In a December Booklist column, Michael Cart identifies crossover titles and series — Harry Potter, The Perks of Being a Wallflower, The Curious Incident of the Dog in the Night-Time, among others that appeal to both young and adult readers — as the possible origin of this blended category. The crossover appeal of Young Adult titles continues today — the Hunger Games trilogy is another prominent example — and has helped introduce more mature themes to the YA genre.

Cart does not believe that NA is simply YA with more sex and violence. He suggests instead that New Adult books are more character-driven than the traditional YA novel, which tends to be more plot-driven. If NA merits its own category, he says, it is because certain books challenge and develop readers in new ways.

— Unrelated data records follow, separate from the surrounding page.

When cubic GaLi2Rh [F-43m, cubic] (+1.2% (001) biaxial strain) is calculated with DFT-HSE06, the theoretical band gap is 0.00 eV.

compound	space group	case	functional	result
IrMnTiGe	No. 216	(110) surface, thickness t = 10.5 Å	GGA-PBEsol	work function φ 4.49 eV
AuIrSr2C	No. 123	C-site B, site fraction 1/6	SevenNet-0 (machine-learned potential)	substitution energy E_sub 0.30 eV
SrNiGa3	I4mm	(100) surface, 6.4 Å film	r²SCAN	mean nearest-neighbor separation 2.564 Å; film thickness measured between the outermost atomic centers 4.505 Å; smallest interatomic separation 2.346 Å
Ge2Sb4STe7	No. 8	neutral missing Sb atom (site 2 of 4), supercell of 42 atoms	HSE	calculated ε(lowest unoccupied) − ε(highest occupied) 0.000 eV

First-principles data

According to DFT-r2SCAN, TcPd9CAs [Pmm2] has an average volume per atom of 14.8 Å³ per atom.
At the r²SCAN+D4 level, PtS2 [P2_1/c, No. 14] shows an average volume per atom of 19.7 Å³ per atom. In the lab, PtS2 (P-3m1) shows a volume of 18.26 Å³/atom (diffraction).
According to DFT-r2SCAN, TiNb3Cu2 [P4mm, No. 99] has an average volume per atom of 15.8 Å³ per atom.
According to r²SCAN+rVV10, KAg [R-3m, No. 166] has an average volume per atom of 40.6 Å³ per atom.
According to DFT-PBE, NaCuSe [P4/nmm, No. 129] has an average volume per atom of 19.3 Å³ per atom. Experiment gives it a volume of 19.11 Å³/atom (diffraction).
At the DFT-r2SCAN level, NiCu2Be3 [P-3m1, No. 164] shows an average volume per atom of 9.3 Å³ per atom.
At the DFT-PBE level, MgCuGe [P4/nmm] shows an average volume per atom of 16.9 Å³ per atom.
According to DFT-r2SCAN, Li2SrO2 [P-3m1, No. 164] has an average volume per atom of 12.0 Å³ per atom.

DFT (r2SCAN) run on Pt2USi2 (C2/m) finished: volume = 17 Å^3/atom [experiment: Pt2USi2 (P4/nmm): volume 17.07 Å³/atom (diffraction)]
DFT (r2SCAN) run on Ta4C2PS (P-6m2) finished: volume = 14 Å^3/atom
r2SCAN+rVV10 run on C16H10N2OS (P-1) finished: volume = 11 Å^3/atom
DFT (r2SCAN) run on Zr2RhPt9 (P4/mmm) finished: volume = 16 Å^3/atom
DFT (r2SCAN) run on NbFe3Ga2 (C2/m) finished: volume = 13 Å^3/atom
DFT (r2SCAN) run on Sn2ZnLa2 (C2/m) finished: volume = 29 Å^3/atom
DFT (r2SCAN) run on Ag3La2 (I4/mmm) finished: volume = 26 Å^3/atom
DFT (r2SCAN) run on Al2GaZnSr (I4mm) finished: volume = 20 Å^3/atom
r2SCAN+U run on BaPuV2O8 (C2/m) finished: volume = 17 Å^3/atom
r2SCAN+rVV10 run on ZnAgRh2Ba4 (P-6m2) finished: volume = 37 Å^3/atom
DFT (r2SCAN) run on Al2GeS4 (C2/m) finished: volume = 19 Å^3/atom
r2SCAN+U+rVV10 run on Mn3Cs2I8 (C2/m) finished: volume = 43 Å^3/atom
r2SCAN+rVV10 run on InAg2CaCl8 (P2/m) finished: volume = 25 Å^3/atom
DFT (r2SCAN) run on ErLaS3 (Pnma) finished: volume = 24 Å^3/atom [experiment: volume 23.38 Å³/atom (193 K, diffraction)]
DFT (r2SCAN) run on Ga2Ni2CaB (P4/mmm) finished: volume = 14 Å^3/atom
DFT (r2SCAN) run on ZnPt6Rh5 (Immm) finished: volume = 14 Å^3/atom
DFT (r2SCAN) run on Y4Fe3IrSi4 (P-4m2) finished: volume = 18 Å^3/atom
r2SCAN+rVV10 run on PaI2Br (Imm2) finished: volume = 38 Å^3/atom
DFT (r2SCAN) run on Ga6Pt7Sc4 (Im-3m) finished: volume = 16 Å^3/atom
r2SCAN+rVV10 run on Sn3Sb8 (R-3m) finished: volume = 30 Å^3/atom
DFT (r2SCAN) run on Ti4BiS8 (F-43m) finished: volume = 22 Å^3/atom
DFT (r2SCAN) run on Sr3Au4Zn2In2 (P-3m1) finished: volume = 26 Å^3/atom
DFT (r2SCAN) run on Hf6TaIn5 (Cmmm) finished: volume = 21 Å^3/atom
DFT (r2SCAN) run on GaBa4ON3 (Pbca) finished: volume = 21 Å^3/atom [experiment: volume 22.03 Å³/atom (293 K, diffraction)]
DFT (r2SCAN) run on NbRu2Cu (P4/mmm) finished: volume = 14 Å^3/atom
r2SCAN+rVV10 run on Sr8PdZn2 (C2/m) finished: volume = 44 Å^3/atom
r2SCAN+rVV10 run on K6YbI8 (Fm-3m) finished: volume = 45 Å^3/atom
DFT (r2SCAN) run on Co8ZrY3 (R3m) finished: volume = 15 Å^3/atom
DFT (r2SCAN) run on Sc5Mg2Cu2In (P4/mbm) finished: volume = 22 Å^3/atom
r2SCAN+rVV10 run on C7H10N2O2 (P-1) finished: volume = 8 Å^3/atom [experiment: volume 8.66 Å³/atom (150 K, diffraction)]
DFT (r2SCAN) run on Pd3MgSc2 (P4/mmm) finished: volume = 17 Å^3/atom
r2SCAN+rVV10 run on InZn2RbBr6 (C2/c) finished: volume = 33 Å^3/atom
DFT results

* chalcopyrite AgGaS2 in I-42d, -0.75% uniaxial strain along [001]: GGA-PBEsol (remark: doubtful) average high-frequency dielectric constant 7.575, static refractive index n(0) averaged over directions 2.752 [experiment: unstrained AgGaS2 (I-42d): electronic permittivity 5.7 (optical reflectivity); unstrained AgGaS2 (chalcopyrite, I-42d): refractive index 2.4]
* Ca₃WO₆ in No. 12, +3% [100] uniaxial strain: AK13 average high-frequency dielectric constant 3.787, static refractive index n(0) averaged over directions 1.946
* CaHOBr in P63mc, on the lattice of SrHOBr: HLE16 average high-frequency dielectric constant 2.504, static refractive index n(0) averaged over directions 1.583, optical anisotropy Δn (ne − no) -0.004
* scheelite-type YVO4 in I41/a: r²SCAN average high-frequency dielectric constant 4.598, static refractive index n(0) averaged over directions 2.144, optical anisotropy Δn (ne − no) -0.093 [experiment: YVO4 (tetragonal, I41/amd): refractive index 2.1 (single crystal, average index), size of the birefringence 0.23 (single crystal, at 589 nm)]
* GaTaO₄ in No. 12: r²SCAN+D3(BJ) average high-frequency dielectric constant 3.948, static refractive index n(0) averaged over directions 1.987
* RbAgO2 in C2/c: AK13 average high-frequency dielectric constant 3.502, static refractive index n(0) averaged over directions 1.871
* MgZn₂Se₃ in No. 8: GGA-PBEsol average high-frequency dielectric constant 6.387, static refractive index n(0) averaged over directions 2.527
* CsNaPdH2 in I4mm, +1.5% biaxial strain in the (001) plane: r²SCAN (remark: doubtful) average high-frequency dielectric constant 6.308, static refractive index n(0) averaged over directions 2.511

Computed values

Crystal	Case	Method	Remark	Ti 2p3/2 binding energy shift relative to the substrate peak [eV]
bare TiN(100)	surface Ti atom (bonded to 5 N and H; 0.1 Å below the adsorbate-free surface's top heavy atom) beside intact adsorbed SiHMe3, coverage 0.86 per nm²	PBEsol ΔSCF on r2SCAN+rVV10 geometries	its lab check passed, but had no case like this	0.03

{"formula": "C4H9NO4Se", "sg": "Pc", "case": "at p = 1 GPa", "xc": "r2SCAN+D3(BJ)", "calculated lowest direct bandgap [eV]": 4.237}
{"formula": "skippenite (Bi2Se2Te)", "sg": "R-3m", "xc": "DFT (LDA)", "calculated lowest direct bandgap [eV]": 0.405, "measured": "Bi2Se2Te (alloy, R-3m): band gap = 0.25 eV (ARPES at 10-80 K)"}
{"formula": "C2H5N11O2", "sg": "P-1", "case": "at 4.5 GPa", "xc": "r2SCAN+D3(BJ)", "remark": "doubtful", "hole effective mass m_h* harmonically averaged over directions [mₑ]": 6.760}
{"formula": "BaCoF6", "sg": "R-3m", "xc": "DFT-r2SCAN", "maximum local spin moment [μ_B]": 3.474}
{"formula": "wurtzite magnesium selenide", "case": "ε_[11-20] = -1.5%, uniaxial", "xc": "DFT-HSE06", "mean transverse normal strain [%]": 0.503}
{"formula": "HfV3O6", "sg": "R-3", "case": "(0001) in-plane biaxial strain of -2.4%, no out-of-plane cell relaxation", "xc": "DFT-PBEsol", "calculated E_gap [eV]": 1.1}
{"formula": "TiReS4", "sg": "P-3m1", "xc": "DFT-r2SCAN", "electronic density of states near the Fermi level (within about 0.4 eV) [states/eV per atom]": 0.576, "maximum local spin moment [μ_B]": 0.008}
{"formula": "Sr3ZnS4", "sg": "P4/mmm", "xc": "DFT-PBEsol", "formation energy [eV atom⁻¹]": -1.6}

{"compound": "β-trisilicon tetranitride", "system": "P63 before optimization", "method": "PBE", "energy relative to the P63/m structure [meV/atom]": 0.00}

Still, Cart thinks it unlikely that NA will fully emerge as a separate genre anytime soon and believes that its blurriness contributes to media misrepresentation. “Leave it to the media to sensationalize an issue that requires more serious attention and analysis,” he writes. In other words, Cart explains, New Adult is more than a short list of authors who “have recently made a splash with their steamy, self-published fiction.”

Writing in the January/February 2014 issue of The Horn Book, librarians Sophie Brookover, Elizabeth Burns, and Kelly Jensen identify thematic differences as “what’s new about New Adult.” For one, New Adult is an extension of the coming-of-age stories previously considered the domain of YA books. Grumpy old codgers may claim that kids grow up sooner these days but these librarians suggest that the process of growing up now lasts through the teen years and into the twenties. New Adult may be the literature of and for such changing conditions.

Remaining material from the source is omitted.